3. Customer Satisfaction
Customer satisfaction ensures that people will return to do more business and a high level of it will make them talk about it to other people. Surveys, customer feedback, and rewards programs help a company rethink the way it does business and respond to unfulfilled customer needs. In this way, business is created by responding to such customer needs with new or enhanced products and services that will make the business grow.
4. Cash Flow
Cash flow will indicate the efficiency of business operations. Factors such as the relative speed by which accounts are paid by customers versus how fast suppliers are paid are highly important. Cash, in any case, is the lifeblood of any business. It fuels every action and every process within an organization. A company may be profitable but if outstanding receivables are kept unpaid for a long time, big problems may arise.
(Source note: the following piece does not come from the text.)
Measurements on unstrained InP (zinc blende, F-43m) find a highest zone-centre phonon of 302 cm⁻¹ (confocal micro-Raman). Calculations on zinc blende indium phosphide (+1% strain applied along the [111] axis) with PBE+D3(BJ) (remark: without LO-TO splitting) yield a top optical phonon of 298 cm⁻¹. Calculations on LuScSi2S7 (space group C2) (under an applied pressure of 8 GPa) with r2SCANh yield a computed smallest direct gap of 2.806 eV. Experiment gives InN (P63mc) a volume of 15.39 Å³/atom (diffraction). Calculations on rock salt indium nitride with DFT (PBE) yield a volume of 13.2 Å³ per atom. Experimentally, CaAl2 (Fd-3m) has a melting point of 1353 K. Calculations on C15 CaAl2 with r2SCAN meta-GGA yield a density of states within about 0.2 eV of the Fermi level of 0.409 states/eV per atom and a melting point of 1437 K. Calculations on YSc2InN4 (space group I4/mmm) (-2.4% uniaxial strain along [110]) with DFT (PBE) (remark: doubtful) yield a hole mass (harmonic mean over directions) of 0.430 m_e. Calculations on WReS4 (space group P-6m2) with r2SCAN meta-GGA yield a density of states within about 0.2 eV of the Fermi level of 0.378 states/eV per atom, a spin polarisation near the Fermi level of 71.96 % and a largest spin moment on one atom of 0.813 μB. With HSEsol, we obtain for Tl2OsBr6 (space group Fm-3m) a largest spin moment on one atom of 1.227 μB. Calculations on ordered Si0.5Ge2.5N4 (space group Pm) (+1.5% (001) biaxial strain) with PBE+D3 yield a computed smallest direct gap of 2.502 eV. Calculations on FeCo2Pt2 (space group I4/mmm) with RPBE (remark: doubtful: it includes the strain energy of another functional's geometry) yield an energy of formation of -0.07 eV per atom. Calculations on GaBP2 (space group R3m) with PBE+D4 yield a bulk modulus of 108 GPa. With vdW-DF-C09, we obtain for Ta5MoN6 (space group P-6m2) a density of states within about 0.4 eV of the Fermi level of 0.174 states/eV per atom. With DFT-LDA, we obtain for SbNbS4 (space group P-6m2) (-1% (0001) biaxial strain) a volume of 19.2 Å³ per atom. With r2SCAN+rVV10, we obtain for CuSn (space group P6/mmm) (+1.2% (0001) biaxial strain) a density of states within about 0.2 eV of the Fermi level of 0.382 states/eV per atom, an energy relative to the unstrained cell of 1.778 meV/atom and a mean in-plane stress, positive in tension of 0.973 GPa. With BLYP, we obtain for nickel(II) sulfide (space group Fm-3m) (+1% (001) biaxial strain) a density of states at the Fermi level of 0.796 states/eV per atom, a mean Fermi velocity of 6.066 10⁵ m/s, an energy relative to the unstrained cell of 1.721 meV/atom and a mean in-plane stress, positive in tension of 2.023 GPa. Calculations on ordered In0.25Ga0.75Sb (space group R3m) (under an applied pressure of 2 GPa) with DFT (PBE) yield a lattice constant a of 4.407 Å, a lattice constant c of 43.22 Å, a density of 5.557 g/cm³, a mean distance to the nearest neighbour of 2.672 Å, a shortest distance from Ga to its first shell of neighbours of 2.648 Å and a longest distance from Ga to its first shell of neighbours of 2.682 Å. Calculations on ordered Cd0.5Zn0.5S (space group Pm) (-0.75% (001) biaxial strain) with HSE06@PBE yield a computed band gap of 2.39 eV. When unstrained Sb2S3 (orthorhombic, Pnma) is measured, the band gap is 1.72 eV (298 K, direct). With r2SCAN+D3(BJ), we obtain for antimony trisulfide (space group R-3m) (+2.4% (0001) biaxial strain) a computed band gap of 0.36 eV. Calculations on GeBiSbSe4 (space group I-4m2) with DFT-LDA yield an energy of formation of -0.13 eV per atom. With PBEsol+SOC, we obtain for LiRuY2 (space group Fm-3m) a density of states within about 0.2 eV of the Fermi level of 0.634 states/eV per atom and a mean Fermi velocity of 4.494 10⁵ m/s. With DFT (PBEsol), we obtain for an ultrathin sheet of lead selenide (biaxial in-plane strain ε = +2.4%) an energy relative to the unstrained cell of 12.87 meV/atom and a mean in-plane stress, positive in tension of 1.731 N/m. Calculations on Ni2PAs (space group P-6m2) (+2% biaxial strain in the (0001) plane) with DFT-LDA yield a volume of 12.9 Å³ per atom. With r2SCAN meta-GGA, we obtain for ordered Mg0.5Cd0.5Te (space group P3m1) a mean electron mass of 0.15 electron masses. In experiments on PbSe0.5Te0.5 (alloy, Fm-3m), the band gap is 0.3 eV (300 K, optical gap). Calculations on ordered PbSe0.5Te0.5 (space group P3m1) with PBEsol0 yield a computed smallest direct gap of 1.964 eV. With DFT-LDA, we obtain for InB7N8 (space group Pmm2) an energy of formation of -0.74 eV per atom. With PET-OMat-S (machine-learned potential), we obtain for ordered Al0.5Ga0.5N (space group P4/mmm) (fixed ScGaN2 cell) a bulk modulus of 94 GPa. With DFT (PBEsol), we obtain for Sc6VTe2 (space group P-62m) a density of states within about 0.2 eV of the Fermi level of 0.740 states/eV per atom. With HSEsol, we obtain for PbHgS2 (space group R-3m) a computed smallest direct gap of 1.324 eV. Calculations on ordered AlSb0.75P0.25 (space group P-43m) (+1% strain applied along the [111] axis) with WC yield a hole mass (harmonic mean over directions) of 0.190 m_e, an energy relative to the unstrained cell of 0.856 meV/atom and a uniaxial stress, positive in tension of 1.001 GPa. Calculations on FeCoPtNi (space group Pmmm) with PET-OMat-S (machine-learned potential) yield a volume of 12.4 Å³ per atom. Calculations on ordered Sr0.5Ca0.5RuO3 (space group P4/mmm) (under an applied pressure of 8 GPa) with revPBE (remark: doubtful) yield a net moment of 0.34 μB per atom. With r2SCAN meta-GGA, we obtain for WMo5 (space group C2/m) a density of states within about 0.2 eV of the Fermi level of 0.523 states/eV per atom. Calculations on CuAu-ordered Ga2PAs (space group P-4m2) with PBE+rVV10L yield an elastic Debye temperature of 370.4 K.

5. Strategy Implementation
Strategy implementation is the measure of how well a business achieved its general course. In view of different market forces, a business has to have a strategy to follow to remain profitable. A business should always evaluate whether the strategy was met, if it added profitability, and the customer or employee satisfaction. A business should assess whether the strategy is working, if it needs enhancements or if a strategic overhaul is necessary.
6. Inventory
Inventory costs money. To achieve the highest efficiency on how goods are warehoused or on how fast products are moved and delivered, a business must look at its inventory statistics. Are goods moved fast enough? Is the level of inventory commensurate to the level of sales? Could the business save money by increasing or decreasing inventory?
7. Price Margin
Price or gross margin is the amount added onto the base price of a product or service. A business should never forget the indirect expenses that must be factored in to the price of the good or service. For example research, among others, is one major expense that is sometimes not factored into gross margins. While the price margin may already give a decent amount of profit for a company, the prices set by competitors may allow some more leeway for additional profit. It will not hurt to add a few more dollars onto the price tag, as long as it does not affect product competitiveness.
With the advent of IT, businesses can accurately track their metrics easily. All that is needed is a conscious effort to mine the data and to carefully study them. Information gives every business owner the power to change things and make the business more flexible and responsive to needs, whether in terms of the customer or its employees.